> [Exercise goal] Return all of the lines below exactly as they are.

> [Supplied data]
* * *
DFT results

K4H2ClBr [P2/m] by LDA → CBM effective mass 0.46 m_e
tetragonal Ti<sub>2</sub>N<sub>2</sub>S [I4/mmm] by PBEsol (remark: doubtful: the gap is so narrow that the bands may be crossed or inverted) → calculated band gap 0.13 eV
monoclinic AlGa<sub>3</sub>SeS<sub>5</sub> [Cm] by HSE06 → calculated band gap 1.99 eV
tetragonal Li<sub>2</sub>SiN<sub>2</sub> [I4/mmm] by PET-OMat-S (machine-learned potential) → C11 74.01 GPa, C12 16.34 GPa, C13 35.75 GPa, C33 148.7 GPa, C44 -5.64 GPa
BaSn2F6 [Immm] by HSE06 → calculated direct band gap 4.908 eV
orthorhombic Co<sub>2</sub>V<sub>3</sub>Zr [Fmm2] by PBEsol → mean density of states in a window of roughly ±0.4 eV centred on E<sub>F</sub> 1.216 states/eV per atom, Hill-averaged shear modulus G<sub>H</sub> 45.02 GPa, Young's modulus (Voigt–Reuss–Hill average) 125.2 GPa, highest phonon frequency at q = 0 for the cell used in the calculation 331.4 cm⁻¹, isotropic Poisson ratio (VRH) 0.391, longitudinal wave speed c<sub>L</sub> in a polycrystal 5.814 km/s
orthorhombic aluminum niobate [Cmmm], +2% (100) biaxial strain by r2SCAN → calculated band gap 1.96 eV
cubic RhPdMnHf [F-43m] by r2SCAN → minimum optical phonon frequency ω<sub>min</sub> at the Γ point (imaginary modes negative) 127.6 cm⁻¹
rhombohedral SnSrSe<sub>2</sub> [R-3m] by HSE06 → calculated band gap 1.59 eV
rhombohedral nickel(II) oxide [R-3m], -1% [1-100] uniaxial strain by mBEEF → volume 9.1 Å3/atom [measured: unstrained NiO (Fm-3m): volume 9.11 Å³/atom (diffraction)]
tetragonal Al<sub>3</sub>BN<sub>2</sub>P<sub>2</sub> [P-4m2], at 4 GPa by PBEsol → volume 12.5 Å3/atom
PbGe2SeTe2 [P3m1] by vdW-DF2 → calculated direct band gap 1.129 eV
rhombohedral TiSeHI [R3m] by HSE06+D3 (remark: without LO-TO splitting) → ω<sub>max</sub>(Γ) 946 cm⁻¹
rhombohedral Cd<sub>3</sub>SnSeTe<sub>3</sub> [R3m], using the SnGe<sub>3</sub>SeTe<sub>3</sub> cell parameters by HSE06 → calculated band gap 0.00 eV
tetragonal gallium vanadate [I-4] by PBEsol → calculated band gap 3.42 eV
tetragonal VTaSi<sub>2</sub>P<sub>2</sub> [P4mm] by HSE06 → mean density of states in a window of roughly ±0.4 eV centred on E<sub>F</sub> 0.165 states/eV per atom, highest phonon frequency at q = 0 for the cell used in the calculation 567.1 cm⁻¹
KScTe2 [P63/mmc] by MACE-MPA-0 (machine-learned potential) → ΔE<sub>f</sub> -1.28 eV/atom
Sc2CuAl [P4/mmm] by vdW-DF2 → mean density of states in a window of roughly ±0.2 eV centred on E<sub>F</sub> 0.748 states/eV per atom, average Fermi velocity 2.913 10⁵ m/s
Cd3AsBr2Cl [Pm], on the lattice of Cd3SbBr2Cl by PBEsol → calculated direct band gap 0.770 eV
cubic Co<sub>4</sub>RhTa [F-43m] by PBEsol (remark: without LO-TO splitting) → ω<sub>max</sub>(Γ) 387 cm⁻¹
tetragonal Al<sub>2</sub>Pt<sub>2</sub>VTa [P-4m2] by LDA → volume 17.0 Å3/atom
AlGa3CO4 [Cc] by r2SCAN → CBM effective mass 0.32 m_e
SrS4 [P2/m] by TM (remark: doubtful) → mean density of states in a window of roughly ±0.2 eV centred on E<sub>F</sub> 0.450 states/eV per atom
tetragonal Ga<sub>2</sub>AlP<sub>2</sub>Bi [I-4m2] by evGW0@r2SCAN → calculated band gap 0.74 eV
IrCu2Zn [I4/mmm], on the lattice of IrRh2Zn by LAK → mean density of states in a window of roughly ±0.2 eV centred on E<sub>F</sub> 0.583 states/eV per atom, average Fermi velocity 4.189 10⁵ m/s
tetragonal Mo<sub>2</sub>ZrHfSi<sub>2</sub> [I4mm] by MS0 (remark: doubtful: it includes the strain energy of another functional's geometry) → ΔE<sub>f</sub> -0.53 eV/atom
orthorhombic CuSrBaAs<sub>2</sub> [Cmc2<sub>1</sub>] by PET-MAD-S 1.6 (machine-learned potential) (remark: doubtful: it relaxed to a cell whose proportions differ from the given one's by over 8%; without LO-TO splitting) → ω<sub>max</sub>(Γ) 211 cm⁻¹
ScTiNi4 [F-43m] by PBEsol → volume 12.6 Å3/atom
trigonal SnTl<sub>2</sub>STe<sub>2</sub> [P3m1] by PET-OMAD-S (machine-learned potential) → volume 28.6 Å3/atom
rhombohedral AlScPAs [R3m], +1% (11-20) biaxial strain by r2SCAN (remark: without LO-TO splitting) → ω<sub>max</sub>(Γ) 415 cm⁻¹
monoclinic Pb<sub>4</sub>Se<sub>2</sub>STe [Cm], +1% [001] uniaxial strain by PET-MAD-S 1.6 (machine-learned potential) (remark: without LO-TO splitting) → ω<sub>max</sub>(Γ) 169 cm⁻¹
rhombohedral Zn<sub>3</sub>Hg<sub>2</sub>S<sub>5</sub> [R3m], -1% [11-20] uniaxial strain by Stillinger-Weber (force field) (remark: without LO-TO splitting) → ω<sub>max</sub>(Γ) 456 cm⁻¹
* * *
> [Solution to this task]
DFT results

K4H2ClBr [P2/m] by LDA → CBM effective mass 0.46 m_e
tetragonal Ti<sub>2</sub>N<sub>2</sub>S [I4/mmm] by PBEsol (remark: doubtful: the gap is so narrow that the bands may be crossed or inverted) → calculated band gap 0.13 eV
monoclinic AlGa<sub>3</sub>SeS<sub>5</sub> [Cm] by HSE06 → calculated band gap 1.99 eV
tetragonal Li<sub>2</sub>SiN<sub>2</sub> [I4/mmm] by PET-OMat-S (machine-learned potential) → C11 74.01 GPa, C12 16.34 GPa, C13 35.75 GPa, C33 148.7 GPa, C44 -5.64 GPa
BaSn2F6 [Immm] by HSE06 → calculated direct band gap 4.908 eV
orthorhombic Co<sub>2</sub>V<sub>3</sub>Zr [Fmm2] by PBEsol → mean density of states in a window of roughly ±0.4 eV centred on E<sub>F</sub> 1.216 states/eV per atom, Hill-averaged shear modulus G<sub>H</sub> 45.02 GPa, Young's modulus (Voigt–Reuss–Hill average) 125.2 GPa, highest phonon frequency at q = 0 for the cell used in the calculation 331.4 cm⁻¹, isotropic Poisson ratio (VRH) 0.391, longitudinal wave speed c<sub>L</sub> in a polycrystal 5.814 km/s
orthorhombic aluminum niobate [Cmmm], +2% (100) biaxial strain by r2SCAN → calculated band gap 1.96 eV
cubic RhPdMnHf [F-43m] by r2SCAN → minimum optical phonon frequency ω<sub>min</sub> at the Γ point (imaginary modes negative) 127.6 cm⁻¹
rhombohedral SnSrSe<sub>2</sub> [R-3m] by HSE06 → calculated band gap 1.59 eV
rhombohedral nickel(II) oxide [R-3m], -1% [1-100] uniaxial strain by mBEEF → volume 9.1 Å3/atom [measured: unstrained NiO (Fm-3m): volume 9.11 Å³/atom (diffraction)]
tetragonal Al<sub>3</sub>BN<sub>2</sub>P<sub>2</sub> [P-4m2], at 4 GPa by PBEsol → volume 12.5 Å3/atom
PbGe2SeTe2 [P3m1] by vdW-DF2 → calculated direct band gap 1.129 eV
rhombohedral TiSeHI [R3m] by HSE06+D3 (remark: without LO-TO splitting) → ω<sub>max</sub>(Γ) 946 cm⁻¹
rhombohedral Cd<sub>3</sub>SnSeTe<sub>3</sub> [R3m], using the SnGe<sub>3</sub>SeTe<sub>3</sub> cell parameters by HSE06 → calculated band gap 0.00 eV
tetragonal gallium vanadate [I-4] by PBEsol → calculated band gap 3.42 eV
tetragonal VTaSi<sub>2</sub>P<sub>2</sub> [P4mm] by HSE06 → mean density of states in a window of roughly ±0.4 eV centred on E<sub>F</sub> 0.165 states/eV per atom, highest phonon frequency at q = 0 for the cell used in the calculation 567.1 cm⁻¹
KScTe2 [P63/mmc] by MACE-MPA-0 (machine-learned potential) → ΔE<sub>f</sub> -1.28 eV/atom
Sc2CuAl [P4/mmm] by vdW-DF2 → mean density of states in a window of roughly ±0.2 eV centred on E<sub>F</sub> 0.748 states/eV per atom, average Fermi velocity 2.913 10⁵ m/s
Cd3AsBr2Cl [Pm], on the lattice of Cd3SbBr2Cl by PBEsol → calculated direct band gap 0.770 eV
cubic Co<sub>4</sub>RhTa [F-43m] by PBEsol (remark: without LO-TO splitting) → ω<sub>max</sub>(Γ) 387 cm⁻¹
tetragonal Al<sub>2</sub>Pt<sub>2</sub>VTa [P-4m2] by LDA → volume 17.0 Å3/atom
AlGa3CO4 [Cc] by r2SCAN → CBM effective mass 0.32 m_e
SrS4 [P2/m] by TM (remark: doubtful) → mean density of states in a window of roughly ±0.2 eV centred on E<sub>F</sub> 0.450 states/eV per atom
tetragonal Ga<sub>2</sub>AlP<sub>2</sub>Bi [I-4m2] by evGW0@r2SCAN → calculated band gap 0.74 eV
IrCu2Zn [I4/mmm], on the lattice of IrRh2Zn by LAK → mean density of states in a window of roughly ±0.2 eV centred on E<sub>F</sub> 0.583 states/eV per atom, average Fermi velocity 4.189 10⁵ m/s
tetragonal Mo<sub>2</sub>ZrHfSi<sub>2</sub> [I4mm] by MS0 (remark: doubtful: it includes the strain energy of another functional's geometry) → ΔE<sub>f</sub> -0.53 eV/atom
orthorhombic CuSrBaAs<sub>2</sub> [Cmc2<sub>1</sub>] by PET-MAD-S 1.6 (machine-learned potential) (remark: doubtful: it relaxed to a cell whose proportions differ from the given one's by over 8%; without LO-TO splitting) → ω<sub>max</sub>(Γ) 211 cm⁻¹
ScTiNi4 [F-43m] by PBEsol → volume 12.6 Å3/atom
trigonal SnTl<sub>2</sub>STe<sub>2</sub> [P3m1] by PET-OMAD-S (machine-learned potential) → volume 28.6 Å3/atom
rhombohedral AlScPAs [R3m], +1% (11-20) biaxial strain by r2SCAN (remark: without LO-TO splitting) → ω<sub>max</sub>(Γ) 415 cm⁻¹
monoclinic Pb<sub>4</sub>Se<sub>2</sub>STe [Cm], +1% [001] uniaxial strain by PET-MAD-S 1.6 (machine-learned potential) (remark: without LO-TO splitting) → ω<sub>max</sub>(Γ) 169 cm⁻¹
rhombohedral Zn<sub>3</sub>Hg<sub>2</sub>S<sub>5</sub> [R3m], -1% [11-20] uniaxial strain by Stillinger-Weber (force field) (remark: without LO-TO splitting) → ω<sub>max</sub>(Γ) 456 cm⁻¹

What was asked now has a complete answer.